- TEXT EXCERPT:
────────

Friday, May 26, 2006

Promises – Discipline, Focus & Balance (May 26)

It has been a week since I last posted an entry ….

This past Sunday Roger spoke on the part of the Sermon on the mount where Jesus said “Let your “yes be yes” and your “no be no”. He made the point that the underlying principle here was that God expects absolute honesty in all of our dealings. The people Jesus was speaking to had many practices to establish the degree to which they could be untruthful without being “liars” depending on the type of oath that was used. – and we do that today – "If I cross my fingers then I can fib".

Have you ever heard yourself say – “to be perfectly honest with you” or “to tell the truth”. Over the past couple of years I have tried to remove those phrases from my language. When I heard myself saying this, I would stop and say (something like) “Oops – That seems to be saying that I haven’t been being honest with you before and I want to be honest all the time so I’m going start over and drop that phrase). While I occasionally have failed in this, it has helped me to be more conscious of always being truthful so I wouldn’t have to come back and correct something later when the “stretching” of the truth becomes apparent. (which we cover up by saying “I didn’t really intend to say that” or “What I really meant to say was”)

The thrust of Roger’s lesson was that we should be so committed to being truthful and honest in all our dealings that any oath is unnecessary – rather than the lesson we often take which is that we shouldn’t use oaths. He also gave some practical approaches to help us deal with the reality that “telling the truth even when it hurts”. Things like being honest about the fact that we do struggle with truthfulness and being careful about our promises.

This brings me back to the beginning of this posting “It has been a week ..).

I could rationalize by saying I was too busy but the reality is that I was in a slump. There is a long-standing “bad habit” in my approach to life that has to deal with my ability to make and keep promises to myself (and others). I call it my “buffet table” approach to making promises. There are only a few people I know (my wife being one) who can go through the line at a church pot luck and only take as much as she needs and avoid the things that are really not good for you. My eyes are always bigger than my stomach (or at least bigger than what my stomach should be getting because I usually do eat it all!!).

────────

According to the blog entry on promises, what name does the writer give to their own approach to making promises? Please answer in a few words.

- SUPPLIED DATA:
────────

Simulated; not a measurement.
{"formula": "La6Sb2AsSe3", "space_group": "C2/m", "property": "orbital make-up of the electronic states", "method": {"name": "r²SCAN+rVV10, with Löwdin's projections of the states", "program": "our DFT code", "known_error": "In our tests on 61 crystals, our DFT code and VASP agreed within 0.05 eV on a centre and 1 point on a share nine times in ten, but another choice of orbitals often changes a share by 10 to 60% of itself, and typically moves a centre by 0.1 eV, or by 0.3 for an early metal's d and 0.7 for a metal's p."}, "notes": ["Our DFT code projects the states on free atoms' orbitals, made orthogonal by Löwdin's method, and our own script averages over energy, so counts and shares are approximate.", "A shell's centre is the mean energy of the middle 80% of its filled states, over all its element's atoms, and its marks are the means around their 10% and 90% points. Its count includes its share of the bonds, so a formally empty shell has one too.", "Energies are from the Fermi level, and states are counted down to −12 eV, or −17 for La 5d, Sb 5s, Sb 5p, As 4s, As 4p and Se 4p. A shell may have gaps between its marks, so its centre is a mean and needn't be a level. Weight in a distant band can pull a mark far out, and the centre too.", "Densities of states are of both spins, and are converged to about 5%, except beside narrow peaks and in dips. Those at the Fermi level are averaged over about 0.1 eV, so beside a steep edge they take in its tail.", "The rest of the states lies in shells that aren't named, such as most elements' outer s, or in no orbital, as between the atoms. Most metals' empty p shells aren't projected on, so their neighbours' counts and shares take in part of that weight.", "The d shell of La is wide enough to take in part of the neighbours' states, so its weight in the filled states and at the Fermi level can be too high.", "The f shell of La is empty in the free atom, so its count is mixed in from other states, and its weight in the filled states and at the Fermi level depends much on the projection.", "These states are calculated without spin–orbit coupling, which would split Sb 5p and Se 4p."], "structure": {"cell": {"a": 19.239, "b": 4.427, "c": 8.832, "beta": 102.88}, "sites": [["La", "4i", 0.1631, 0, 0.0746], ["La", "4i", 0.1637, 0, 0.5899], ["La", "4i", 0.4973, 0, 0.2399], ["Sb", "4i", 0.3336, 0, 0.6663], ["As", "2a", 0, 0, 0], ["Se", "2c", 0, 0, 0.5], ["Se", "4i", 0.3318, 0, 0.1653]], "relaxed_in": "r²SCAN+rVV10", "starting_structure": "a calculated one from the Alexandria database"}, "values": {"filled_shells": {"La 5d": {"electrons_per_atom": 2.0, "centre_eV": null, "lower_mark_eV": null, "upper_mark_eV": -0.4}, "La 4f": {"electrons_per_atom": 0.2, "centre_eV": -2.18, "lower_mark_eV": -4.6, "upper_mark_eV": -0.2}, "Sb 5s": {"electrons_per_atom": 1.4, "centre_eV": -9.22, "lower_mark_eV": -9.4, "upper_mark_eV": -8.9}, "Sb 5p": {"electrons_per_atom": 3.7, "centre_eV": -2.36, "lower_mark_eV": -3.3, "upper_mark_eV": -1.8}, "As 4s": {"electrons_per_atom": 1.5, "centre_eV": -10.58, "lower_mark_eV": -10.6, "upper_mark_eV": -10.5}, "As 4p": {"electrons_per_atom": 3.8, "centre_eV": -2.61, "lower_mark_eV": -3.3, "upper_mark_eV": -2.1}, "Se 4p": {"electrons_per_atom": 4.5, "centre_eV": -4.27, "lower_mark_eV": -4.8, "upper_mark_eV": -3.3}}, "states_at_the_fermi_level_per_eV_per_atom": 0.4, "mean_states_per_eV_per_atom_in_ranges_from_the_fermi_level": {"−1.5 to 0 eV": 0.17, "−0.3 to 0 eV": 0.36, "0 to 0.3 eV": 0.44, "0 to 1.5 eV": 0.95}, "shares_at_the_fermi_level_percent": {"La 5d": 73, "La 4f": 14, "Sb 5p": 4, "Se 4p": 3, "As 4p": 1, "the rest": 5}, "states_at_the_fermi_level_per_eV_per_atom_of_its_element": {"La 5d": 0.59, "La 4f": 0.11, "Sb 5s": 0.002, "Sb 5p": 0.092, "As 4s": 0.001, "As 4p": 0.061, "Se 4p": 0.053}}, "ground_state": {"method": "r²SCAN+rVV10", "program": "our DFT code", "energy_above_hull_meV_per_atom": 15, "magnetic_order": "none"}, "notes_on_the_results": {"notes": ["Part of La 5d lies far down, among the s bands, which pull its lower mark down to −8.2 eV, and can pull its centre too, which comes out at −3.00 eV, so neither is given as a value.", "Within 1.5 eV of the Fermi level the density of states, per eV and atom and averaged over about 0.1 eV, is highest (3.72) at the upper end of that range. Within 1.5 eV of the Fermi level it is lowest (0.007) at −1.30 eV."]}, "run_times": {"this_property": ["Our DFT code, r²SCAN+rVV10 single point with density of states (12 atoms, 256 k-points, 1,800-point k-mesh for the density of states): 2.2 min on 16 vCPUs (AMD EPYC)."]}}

────────

- ANSWER AREA: The "buffet table" approach.